**Problem:**
In the court passage, who issued the notification that changed Shri Yadav's place of residence?

**Text for analysis:**
▼▼▼

The High Court opined that the notification changing the residential address of the said Shri Yadav was a valid one and was not under challenge by anyone and, therefore, the said Shri Yadav had validly become a member of the Sultanpur Board. We find it difficult to agree with the High Court in view of the aforesaid Explanation. It is true that the Secretary to the Legislative Council had issued a notification changing the place of residence of the said Shri Yadav from village Sakaura to a residential house at Sultanpur and that the said notification was not challenged by anyone, but the question is whether the said notification was relevant at all for the purpose of the U.P.

▲▲▲

**Information:**
▼▼▼

["O", 0.2605, 0.0172, 0.7838], ["Y", 0.6772, 0.5938, 0.8982], ["Y", 0.4237, 0.6268, 0.6378], ["O", 0.0006, 0.4251, 0.7089], ["Y", 0.4234, 0.0615, 0.8328], ["O", 0.3954, 0.3939, 0.4529], ["O", 0.2153, 0.4114, 0.9464], ["O", 0.0715, 0.0813, 0.4606], ["O", 0.4374, 0.2503, 0.558], ["O", 0.4352, 0.7671, 0.771], ["Lu", 0.3247, 0.6592, 0.8334], ["O", 0.6538, 0.294, 0.627], ["O", 0.4593, 0.6621, 0.5715], ["Lu", 0.1783, 0.3741, 0.684], ["Lu", 0.6011, 0.3832, 0.6912], ["Lu", 0.0605, 0.1946, 0.6068], ["O", 0.0691, 0.4142, 0.8619], ["O", 0.7975, 0.6984, 0.4843], ["Y", 0.9315, 0.8953, 0.5912], ["O", 0.6439, 0.0995, 0.4525], ["O", 0.6152, 0.4438, 0.7553], ["O", 0.2016, 0.2932, 0.7475], ["Y", 0.0895, 0.7056, 0.6637], ["Y", 0.8839, 0.3362, 0.8437], ["O", 0.0284, 0.8076, 0.946], ["Lu", 0.2926, 0.9585, 0.6388], ["O", 0.9799, 0.0298, 0.7448], ["O", 0.5345, 0.612, 0.8427], ["O", 0.6952, 0.8345, 0.8711], ["Y", 0.0463, 0.5051, 0.574], ["Y", 0.7661, 0.4926, 0.48], ["Lu", 0.5789, 0.7906, 0.8184], ["O", 0.2299, 0.0543, 0.9504], ["O", 0.155, 0.8815, 0.6914], ["O", 0.7744, 0.9298, 0.9421], ["O", 0.7504, 0.5126, 0.6828], ["Y", 0.3408, 0.3859, 0.5207], ["O", 0.018, 0.2162, 0.6749], ["O", 0.8182, 0.1922, 0.8861], ["O", 0.4302, 0.4334, 0.658], ["Y", 0.7236, 0.2992, 0.563], ["Y", 0.3406, 0.1473, 0.7307], ["O", 0.9093, 0.4525, 0.7843], ["O", 0.689, 0.4528, 0.9457], ["Y", 0.5227, 0.4169, 0.8143], ["O", 0.1459, 0.3771, 0.6161], ["O", 0.5208, 0.2001, 0.6966], ["O", 0.6956, 0.7389, 0.7623], ["O", 0.8839, 0.9193, 0.8186], ["Y", 0.4307, 0.2455, 0.6272], ["O", 0.3868, 0.8706, 0.9689], ["Lu", 0.0044, 0.0113, 0.6778], ["Y", 0.9519, 0.2479, 0.7463], ["Y", 0.0745, 0.5516, 0.9121], ["Lu", 0.8975, 0.8342, 0.8958], ["O", 0.6722, 0.3974, 0.8617], ["O", 0.0316, 0.2122, 0.8117], ["O", 0.2308, 0.5354, 0.5443], ["O", 0.6429, 0.1258, 0.9731], ["O", 0.787, 0.1972, 0.7954], ["O", 0.1788, 0.7033, 0.7893], ["Y", 0.2637, 0.8428, 0.7487], ["Y", 0.5697, 0.9093, 0.9191], ["O", 0.8672, 0.0645, 0.6256], ["Y", 0.7505, 0.9887, 0.5018], ["O", 0.5797, 0.5779, 0.4734], ["O", 0.2149, 0.6744, 0.8879], ["O", 0.2182, 0.2675, 0.483], ["O", 0.3121, 0.9421, 0.5637], ["Lu", 0.4936, 0.0342, 0.5501], ["O", 0.9778, 0.4614, 0.4853], ["O", 0.2649, 0.7469, 0.6254], ["O", 0.1191, 0.6097, 0.9797], ["O", 0.8016, 0.2796, 0.4825], ["O", 0.9304, 0.9394, 0.5262], ["O", 0.4691, 0.2762, 0.9487], ["O", 0.2084, 0.8309, 0.4887], ["O", 0.7651, 0.7612, 0.5839], ["Lu", 0.0723, 0.5633, 0.7578], ["O", 0.192, 0.5756, 0.7011], ["O", 0.5988, 0.9861, 0.7951], ["O", 0.4226, 0.8697, 0.8625], ["O", 0.5967, 0.8806, 0.5196], ["O", 0.572, 0.095, 0.8809], ["O", 0.9156, 0.329, 0.5845], ["O", 0.4688, 0.2136, 0.7854], ["Lu", 0.2698, 0.7378, 0.5554], ["O", 0.7138, 0.4928, 0.5426], ["Y", 0.8529, 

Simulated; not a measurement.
{"formula": "Bi6GaO12", "space_group": "R-3", "property": "band gap", "method": {"name": "HSE06, without phonons or spin–orbit coupling", "program": "dft", "known_error": "In our tests HSE06 and r²SCAN disagreed on which magnets are half-metals, as on Co₂MnSi and Co₂FeSi, and we have no test of one spin's gap against measurement."}, "notes": ["HSE06 exaggerates a metal's splitting of the spins, and can make a half-metal of one that really has no such gap, or no moments.", "The calculation keeps the crystal's symmetry, so it could miss a gap that needs orbitals or charges to order, or atoms to pair.", "The remaining notes are on the crystal's structure and ground state.", "Without a U, r²SCAN can turn an insulating oxide or halide with moments into a metal.", "r²SCAN can give a metal moments that are too large, or that the real one lacks, and can choose the wrong order."], "caution": "Some of these results are doubtful; see the notes after them.", "structure": {"cell": {"a": 10.014, "c": 9.49}, "sites": [["Bi", "18f", 0.0525, 0.2554, 0.6674], ["Ga", "3a", 0, 0, 0], ["O", "18f", 0.0398, 0.2121, 0.3862], ["O", "18f", 0.0486, 0.1912, 0.8896]], "relaxed_in": "r²SCAN", "starting_structure": "a calculated one from the Alexandria database"}, "values": {"band_gap_eV": 0.0, "gap_of_one_spin_eV": 3.8, "sizes_of_the_largest_moments_within_atomic_spheres_μB": {"O": 0.24}}, "ground_state": {"method": "r²SCAN", "program": "dft", "energy_above_hull_meV_per_atom": 141, "band_gap_eV": 0.0, "band_gap_with_spin_orbit_eV": 0.0, "magnetic_order": "ferromagnetic", "kind_of_order_is_decided_in_this_method": false}, "notes_on_the_results": {"notes": ["It is a half-metal in HSE06: the majority spin has a gap of 3.80 eV, with the Fermi level about 0.3 eV above the gap's lower edge.", "In r²SCAN it isn't a half-metal.", "HSE06's run for the gap ends with other moments than the ground state's: the net moment per formula unit goes from 1.73 to 3.00 μB.", "The remaining notes are on the crystal's structure and ground state.", "The magnetic order is undecided, since the lowest states are too close to rank with confidence.", "By the formula's charges, its Bi has a partly filled s shell, so in the real crystal those ions may split into two valences, and have no moments. In our tests the lowest forms of BaBiO₃, SrBiO₃ and BiO₂ had two Bi sites and no moments."]}, "run_times": {"this_property": ["HSE06 single point with band energies (19 atoms, 4×4×4 k-mesh, bands at 6 k-points, spin-polarised): 12 min on 16 vCPUs (AMD EPYC)."]}}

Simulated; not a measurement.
{"material": "amorphous Ta₀.₇Hf₀.₃O₂.₃₅ on monolayer MoS₂", "family": "amorphous insulators on monolayer channels", "design": {"channel": "MoS2", "host": "Ta", "guest": "Hf", "share": 0.3, "nitrogen": 0}, "what": "one cell of amorphous Ta₀.₇Hf₀.₃O₂.₃₅", "formula": "Hf9Ta20O68", "method": "Quenched from the melt with the learned potential PET-MAD, which also gave the vibrations, and relaxed with its cell in r²SCAN (our DFT code). The gap with vibrations is from one snapshot, so its difference from the gap at rest is noisy. A gap is at Γ. It passes over one filled level for every 20 anions, and up to as many empty ones that are spread over fewer than ten atoms. The optical permittivity is from r²SCAN in VASP.", "check_against_measurements": {"summary": "This method failed its check, against 20 barriers for holes by photoemission on MoS₂ and WS₂ of one or more layers. A change of insulator was 1.31 eV off (root mean square), where 0.5 was allowed and predicting no change gives 1.28. The values were 1.0 eV off, and the worst, one each of TiO₂ and ZnO, 2.5 eV. Three changes of channel on silica were 0.95 eV off, against 0.57. Six conduction edges by internal photoemission were from 0.4 eV too low to 1.4 eV too high. These figures are from before hydrogen was tethered to the anions in the melt. The channel's gap, which the barrier for electrons subtracts, is unchecked, as are the density, the permittivity and the bonds.", "properties": {}}, "caveats": ["By our own rule, a cell is partly crystallised if its cations' strongest Bragg peak is over half a perfect crystal's. Glassy ones have 0.15 to 0.4 of it, and some lie between.", "The hybrid's gaps of these glasses can miss those of real films by about 2 eV either way. Silica's is 9.9 eV against a measured 8.9 (Afanas'ev and Stesmans, 2000)."], "quench_ps": 13.8, "partly_crystallised": false, "density_g_cm3": 7.444, "optical_permittivity_zz": 4.206, "gap_ev": {"r2scan": 4.011, "hse06": 5.081, "dielectric_dependent_pbe0": 5.736, "dielectric_dependent_pbe0_with_vibrations": 5.487}, "cations": {"Hf": {"anions_around": 5.889, "median_bond_angstrom": 2.075}, "Ta": {"anions_around": 5.55, "median_bond_angstrom": 1.954}}, "largest_force_left_ev_angstrom": 0.041, "structure_from_learned_potential": {"lattice_angstrom": [[11.187, 0.0, 0.0], [0.0, 11.187, 0.0], [0.0, 0.0, 11.187]], "sites_fractional": [["O", 0.8688, 0.2207, 0.8914], ["Hf", 0.1043, 0.2442, 0.5501], ["O", 0.8263, 0.258, 0.1372], ["O", 0.3881, 0.3195, 0.8975], ["Ta", 0.6538, 0.2851, 0.1377], ["O", 0.9566, 0.6701, 0.5576], ["O", 0.5361, 0.8844, 0.6126], ["O", 0.8254, 0.6278, 0.8266], ["O", 0.5802, 0.6986, 0.3499], ["O", 0.0206, 0.841, 0.3955], ["O", 0.1399, 0.4551, 0.8774], ["O", 0.9189, 0.4246, 0.7616], ["O", 0.1809, 0.7711, 0.594], ["O", 0.8644, 0.5215, 0.3709], ["Hf", 0.5096, 0.1991, 0.4224], ["Ta", 0.8074, 0.2977, 0.7627], ["O", 0.84, 0.9058, 0.2322], ["O", 0.6955, 0.1978, 0.4368], ["Ta", 0.1338, 0.6825, 0.1156], ["O", 0.4668, 0.7362, 0.1575], ["O", 0.8713, 0.5015, 0.0038], ["O", 0.3953, 0.7478, 0.8026], ["Ta", 0.6333, 0.7975, 0.4985], ["Ta", 0.5838, 0.0107, 0.9596], ["Ta", 0.8833, 0.7245, 0.7048], ["O", 0.8156, 0.7807, 0.0061], ["O", 0.3826, 0.5338, 0.9614], ["O", 0.1083, 0.5985, 0.4183], ["O", 0.9195, 0.2395, 0.5976], ["O", 0.485, 0.4715, 0.7122], ["O", 0.4508, 0.3509, 0.4827], ["O", 0.7836, 0.7306, 0.3919], ["Ta", 0.958, 0.6702, 0.3774], ["Hf", 0.3684, 0.7768, 0.6338], ["O", 0.5559, 0.2086, 0.2427], ["O", 0.5829, 0.3944, 0.0329], ["Ta", 0.2252, 0.1573, 0.2589], ["O", 0.2529, 0.2365, 0.6427], ["O", 0.1393, 0.2448, 0.3771], ["Ta", 0.4616, 0.5067, 0.5448], ["O", 0.6297, 0.5063, 0.483], ["O", 0.0452, 0.6309, 0.7431], ["O", 0.2758, 0.0773, 0.8691], ["O", 0.7168, 0.6436, 0.1709], ["O", 0.9144, 0.0256, 0.9998], ["Ta", 0.9511, 0.1897, 0.0483], ["O", 0.9217, 0.8599, 0.7903], ["O", 0.2736, 0.282, 0.155], ["O", 0.257, 0.0406, 0.1185], ["O", 0.1039, 0.4279, 0.5903], ["Ta", 0.5053, 0.4344, 0.8804], ["Ta", 0.8202, 0.123, 0.5093], ["Ta", 0.756, 0.6263, 0.0027], ["O", 0.5983, 0.618, 0.9377], ["O", 0.5035, 0.0856, 0.8134], ["O", 0.3056, 0.5854, 0.6022], ["O", 0.7551, 0.9749, 0.5611], ["Hf", 0.3496, 0.1099, 0.7083], ["Ta", 0.7033, 0.5537, 0.3405], ["O", 0.2597, 0.7702, 0.0193], ["Hf", 0.6804, 0.8256, 0.2303], ["O", 0.2348, 0.721, 0.2482], ["Ta", 0.9955, 0.5289, 0.8749], ["Hf", 0.4286, 0.7108, 0.9741], ["O", 0.6708, 0.3727, 0.8164], ["Ta", 0.1313, 0.5895, 0.5858], ["Hf", 0.6221, 0.0253, 0.6863], ["O", 0.9178, 0.0753, 0.3835], ["Hf", 0.2452, 0.3823, 0.0076], ["Ta", 0.9927, 0.9627, 0.268], ["Ta", 0.3897, 0.7101, 0.3117], ["O", 0.3579, 0.1316, 0.3539], ["O", 0.6709, 0.4191, 0.251], ["O", 0.0504, 0.8665, 0.1242], ["O", 0.0365, 0.1148, 0.181], ["Ta", 0.264, 0.9561, 0.9805], ["O", 0.628, 0.9235, 0.0956], ["O", 0.4963, 0.1211, 0.5854], ["Ta", 0.9663, 0.8719, 0.9624], ["O", 0.3075, 0.9574, 0.6286], ["O", 0.5114, 0.6796, 0.5622], ["O", 0.4343, 0.9138, 0.9693], ["O", 0.0305, 0.6853, 0.9683], ["Hf", 0.1765, 0.925, 0.4959], ["O", 0.6198, 0.9147, 0.374], ["O", 0.117, 0.9128, 0.9028], ["O", 0.9924, 0.6615, 0.2135], ["O", 0.0811, 0.2823, 0.0127], ["O", 0.3564, 0.8229, 0.4319], ["O", 0.3925, 0.5607, 0.3827], ["O", 0.6334, 0.1598, 0.0153], ["O", 0.7411, 0.7503, 0.6258], ["O", 0.1824, 0.5264, 0.1006], ["O", 0.1621, 0.9964, 0.328], ["O", 0.0936, 0.0608, 0.5638], ["O", 0.6853, 0.9526, 0.8437], ["O", 0.7277, 0.1717, 0.6758]]}, "structure_after_r2scan": {"lattice_angstrom": [[11.2, 0.264, 0.152], [0.264, 11.239, -0.23], [0.152, -0.23, 11.201]], "sites_fractional": [["O", 0.8698, 0.2219, 0.8948], ["Hf", 0.0948, 0.2463, 0.5569], ["O", 0.8144, 0.2572, 0.1381], ["O", 0.3711, 0.3116, 0.8828], ["Ta", 0.6416, 0.2933, 0.1352], ["O", 0.9597, 0.674, 0.5538], ["O", 0.5307, 0.8899, 0.6205], ["O", 0.831, 0.6322, 0.8273], ["O", 0.5824, 0.7064, 0.3506], ["O", 0.0212, 0.8412, 0.3922], ["O", 0.1383, 0.438, 0.8744], ["O", 0.9201, 0.4192, 0.7609], ["O", 0.1774, 0.7736, 0.5938], ["O", 0.8706, 0.5272, 0.357], ["Hf", 0.5063, 0.1915, 0.4282], ["Ta", 0.8105, 0.2957, 0.7663], ["O", 0.8417, 0.9094, 0.2365], ["O", 0.6891, 0.1893, 0.4471], ["Ta", 0.1456, 0.6772, 0.1092], ["O", 0.4643, 0.7313, 0.1557], ["O", 0.882, 0.5078, 0.001], ["O", 0.3895, 0.7615, 0.8032], ["Ta", 0.6304, 0.7983, 0.5038], ["Ta", 0.584, 0.0088, 0.9651], ["Ta", 0.8811, 0.7249, 0.7035], ["O", 0.8284, 0.7919, 0.0088], ["O", 0.4019, 0.5461, 0.9315], ["O", 0.1127, 0.5975, 0.4117], ["O", 0.9087, 0.2446, 0.6013], ["O", 0.4904, 0.461, 0.6992], ["O", 0.4474, 0.3502, 0.4789], ["O", 0.7845, 0.7359, 0.3966], ["Ta", 0.9625, 0.6723, 0.3728], ["Hf", 0.3634, 0.7824, 0.6365], ["O", 0.5549, 0.2293, 0.2532], ["O", 0.5542, 0.3849, 0.0272], ["Ta", 0.2258, 0.1476, 0.2648], ["O", 0.2361, 0.2304, 0.6542], ["O", 0.138, 0.2392, 0.3853], ["Ta", 0.4677, 0.5073, 0.5377], ["O", 0.6341, 0.506, 0.4705], ["O", 0.045, 0.6251, 0.7369], ["O", 0.2703, 0.0774, 0.8807], ["O", 0.7293, 0.6605, 0.1746], ["O", 0.9205, 0.0237, 0.995], ["Ta", 0.9444, 0.1843, 0.0518], ["O", 0.9259, 0.8576, 0.7881], ["O", 0.2643, 0.2657, 0.1551], ["O", 0.2538, 0.028, 0.1231], ["O", 0.1076, 0.4312, 0.5807], ["Ta", 0.4934, 0.4175, 0.8674], ["Ta", 0.8164, 0.1188, 0.5178], ["Ta", 0.769, 0.6416, 0.0058], ["O", 0.6155, 0.6487, 0.9475], ["O", 0.4985, 0.0839, 0.8254], ["O", 0.3088, 0.5866, 0.5985], ["O", 0.7562, 0.9718, 0.5652], ["Hf", 0.3431, 0.1126, 0.7188], ["Ta", 0.7085, 0.5624, 0.3323], ["O", 0.2662, 0.7664, 0.0215], ["Hf", 0.6839, 0.8387, 0.239], ["O", 0.2365, 0.7129, 0.2477], ["Ta", 0.9989, 0.5251, 0.8673], ["Hf", 0.4427, 0.7163, 0.9696], ["O", 0.6705, 0.3759, 0.8207], ["Ta", 0.1354, 0.5911, 0.579], ["Hf", 0.6198, 0.0272, 0.6936], ["O", 0.915, 0.0764, 0.3862], ["Hf", 0.2295, 0.3563, 0.0078], ["Ta", 0.9945, 0.9626, 0.2683], ["Ta", 0.3908, 0.7093, 0.3093], ["O", 0.3633, 0.1227, 0.35], ["O", 0.6709, 0.4407, 0.2268], ["O", 0.0553, 0.8658, 0.1193], ["O", 0.0295, 0.1122, 0.1833], ["Ta", 0.266, 0.9488, 0.9793], ["O", 0.6248, 0.9267, 0.1038], ["O", 0.4908, 0.1266, 0.5978], ["Ta", 0.9788, 0.8671, 0.9576], ["O", 0.2979, 0.9634, 0.6329], ["O", 0.5114, 0.6829, 0.5634], ["O", 0.4382, 0.9129, 0.9731], ["O", 0.0428, 0.6813, 0.9639], ["Hf", 0.1711, 0.9249, 0.4991], ["O", 0.6125, 0.9218, 0.387], ["O", 0.1284, 0.9004, 0.8924], ["O", 0.0025, 0.6641, 0.209], ["O", 0.0737, 0.2728, 0.015], ["O", 0.3507, 0.8251, 0.4328], ["O", 0.4046, 0.5616, 0.3761], ["O", 0.6315, 0.1564, 0.0209], ["O", 0.736, 0.7507, 0.6313], ["O", 0.1982, 0.5185, 0.0899], ["O", 0.1599, 0.9948, 0.3313], ["O", 0.0795, 0.0636, 0.5648], ["O", 0.6862, 0.9488, 0.8445], ["O", 0.7273, 0.1669, 0.6879]]}, "run_times": ["r²SCAN and HSE06 on the channel in our DFT code, 2 runs (3 to 12 atoms): 8 to 30 s each on 16 vCPUs (AMD EPYC, Intel Xeon).", "melt, quench and vibrations of the glass with PET-MAD, 6 runs (97 atoms): 1,628 to 2,008 s each on 4 vCPUs (AMD EPYC).", "r²SCAN relaxation of the glass in our DFT code, 6 runs (97 atoms): 129 to 604 s each on 16 vCPUs (AMD EPYC, Intel Xeon).", "levels of the glass in our DFT code, once with HSE06 and twice with dielectric-dependent PBE0, 6 runs (97 atoms): 219 to 440 s each on 16 vCPUs (AMD EPYC, Intel Xeon).", "melt and quench of the film with PET-MAD, 16 runs (126 atoms): 765 to 1,824 s each on 4 vCPUs (AMD EPYC, Intel Xeon).", "relaxation of the sheet on the film with PET-MAD and D3, 16 runs (162 atoms): 427 to 564 s each on 4 vCPUs (AMD EPYC).", "r²SCAN+rVV10 relaxation of the stack in our DFT code, 16 runs (162 atoms): 81 to 314 s each on 16 vCPUs (AMD EPYC, Intel Xeon)."]}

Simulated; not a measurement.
{"formula": "SrRh2Zn3", "space_group": "P6/mmm", "property": "Bader charges", "method": {"name": "r²SCAN, with Bader's analysis of the density", "program": "our DFT code", "known_error": "In our tests on over 100 crystals, our DFT code's and VASP's mean charges of an element differed by 0.01 e in the median, and by about 0.3 e at most, in perchlorates, where our DFT code's match a calculation with all the electrons."}, "notes": ["A Bader charge is not an oxidation state: in a salt it's usually smaller, and in an alloy it also counts how the atoms share the space.", "Our own script averages the atoms' charges, and gives any maximum of the density on a bond between two like atoms of a non-metal or metalloid to those atoms.", "Electrons between the atoms, as in an electride, count as an atom's unless the density has a maximum there."], "structure": {"cell": {"a": 5.599, "c": 3.935}, "sites": [["Sr", "1a", 0, 0, 0], ["Rh", "2c", "1/3", "2/3", 0], ["Zn", "3g", 0.5, 0, 0.5]], "relaxed_in": "r²SCAN", "starting_structure": "a calculated one from the Alexandria database"}, "values": {"mean_charges_e": {"Sr": 1.38, "Rh": -0.8, "Zn": 0.07}, "mean_basin_volumes_Å3": {"Sr": 18.6, "Rh": 20.4, "Zn": 15.8}}, "ground_state": {"method": "r²SCAN", "program": "our DFT code", "energy_above_hull_meV_per_atom": 0, "magnetic_order": "none"}, "run_times": {"this_property": ["Our DFT code, r²SCAN single point with Bader charges (6 atoms, 1,053 k-points): 14 s on 4 vCPUs (AMD EPYC)."]}}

0.1662, 0.1713, 0.015], ["N", 0.3353, 0.505, 0.0135], ["N", 0.4992, 0.8338, 0.0119], ["N", 0.4985, 0.3316, 0.0148], ["N", 0.6637, 0.6664, 0.0134], ["N", 0.8315, 0.9995, 0.015], ["N", 0.6591, 0.1614, 0.0137], ["N", 0.8306, 0.4991, 0.014], ["N", 0.9948, 0.8328, 0.0138], ["N", 0.9962, 0.331, 0.014], ["Ga", 0.1665, 0.6652, 0.0557], ["Ga", 0.3329, 0.9987, 0.0558], ["Ga", 0.1668, 0.1679, 0.0566], ["Ga", 0.3342, 0.5015, 0.0555], ["Ga", 0.4997, 0.8335, 0.0547], ["Ga", 0.5004, 0.3337, 0.0563], ["Ga", 0.6665, 0.6667, 0.0556], ["Ga", 0.8329, 0.9997, 0.0565], ["Ga", 0.6648, 0.1654, 0.0559], ["Ga", 0.8334, 0.5, 0.0559], ["Ga", 0.9994, 0.833, 0.056], ["Ga", 0.9999, 0.3336, 0.056], ["N", 0.0, 0.5, 0.0698], ["N", 0.1667, 0.8333, 0.0698], ["N", 0.0, 0.0, 0.0698], ["N", 0.1667, 0.3333, 0.0698], ["N", 0.3333, 0.6667, 0.0698], ["N", 0.3333, 0.1667, 0.0698], ["N", 0.5, 0.5, 0.0698], ["N", 0.6667, 0.8333, 0.0698], ["N", 0.5, 0.0, 0.0698], ["N", 0.6667, 0.3333, 0.0698], ["N", 0.8333, 0.6667, 0.0698], ["N", 0.8333, 0.1667, 0.0698], ["Ga", 0.0, 0.5, 0.112], ["Ga", 0.1667, 0.8333, 0.112], ["Ga", 0.0, 0.0, 0.112], ["Ga", 0.1667, 0.3333, 0.112], ["Ga", 0.3333, 0.6667, 0.112], ["Ga", 0.3333, 0.1667, 0.112], ["Ga", 0.5, 0.5, 0.112], ["Ga", 0.6667, 0.8333, 0.112], ["Ga", 0.5, 0.0, 0.112], ["Ga", 0.6667, 0.3333, 0.112], ["Ga", 0.8333, 0.6667, 0.112], ["Ga", 0.8333, 0.1667, 0.112], ["N", 0.1667, 0.6667, 0.1258], ["N", 0.3333, 1.0, 0.1258], ["N", 0.1667, 0.1667, 0.1258], ["N", 0.3333, 0.5, 0.1258], ["N", 0.5, 0.8333, 0.1258], ["N", 0.5, 0.3333, 0.1258], ["N", 0.6667, 0.6667, 0.1258], ["N", 0.8333, 1.0, 0.1258], ["N", 0.6667, 0.1667, 0.1258], ["N", 0.8333, 0.5, 0.1258], ["N", 0.0, 0.8333, 0.1258], ["N", 1.0, 0.3333, 0.1258], ["Ga", 0.1667, 0.6667, 0.168], ["Ga", 0.3333, 1.0, 0.168], ["Ga", 0.1667, 0.1667, 0.168], ["Ga", 0.3333, 0.5, 0.168], ["Ga", 0.5, 0.8333, 0.168], ["Ga", 0.5, 0.3333, 0.168], ["Ga", 0.6667, 0.6667, 0.168], ["Ga", 0.8333, 1.0, 0.168], ["Ga", 0.6667, 0.1667, 0.168], ["Ga", 0.8333, 0.5, 0.168], ["Ga", 0.0, 0.8333, 0.168], ["Ga", 1.0, 0.3333, 0.168], ["N", 0.0, 0.5, 0.1818], ["N", 0.1667, 0.8333, 0.1818], ["N", 0.0, 0.0, 0.1818], ["N", 0.1667, 0.3333, 0.1818], ["N", 0.3333, 0.6667, 0.1818], ["N", 0.3333, 0.1667, 0.1818], ["N", 0.5, 0.5, 0.1818], ["N", 0.6667, 0.8333, 0.1818], ["N", 0.5, 0.0, 0.1818], ["N", 0.6667, 0.3333, 0.1818], ["N", 0.8333, 0.6667, 0.1818], ["N", 0.8333, 0.1667, 0.1818], ["Ga", 0.0, 0.5, 0.224], ["Ga", 0.1667, 0.8333, 0.224], ["Ga", 0.0, 0.0, 0.224], ["Ga", 0.1667, 0.3333, 0.224], ["Ga", 0.3333, 0.6667, 0.224], ["Ga", 0.3333, 0.1667,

▲▲▲

**Solution to this task:**
The Secretary to the Legislative Council.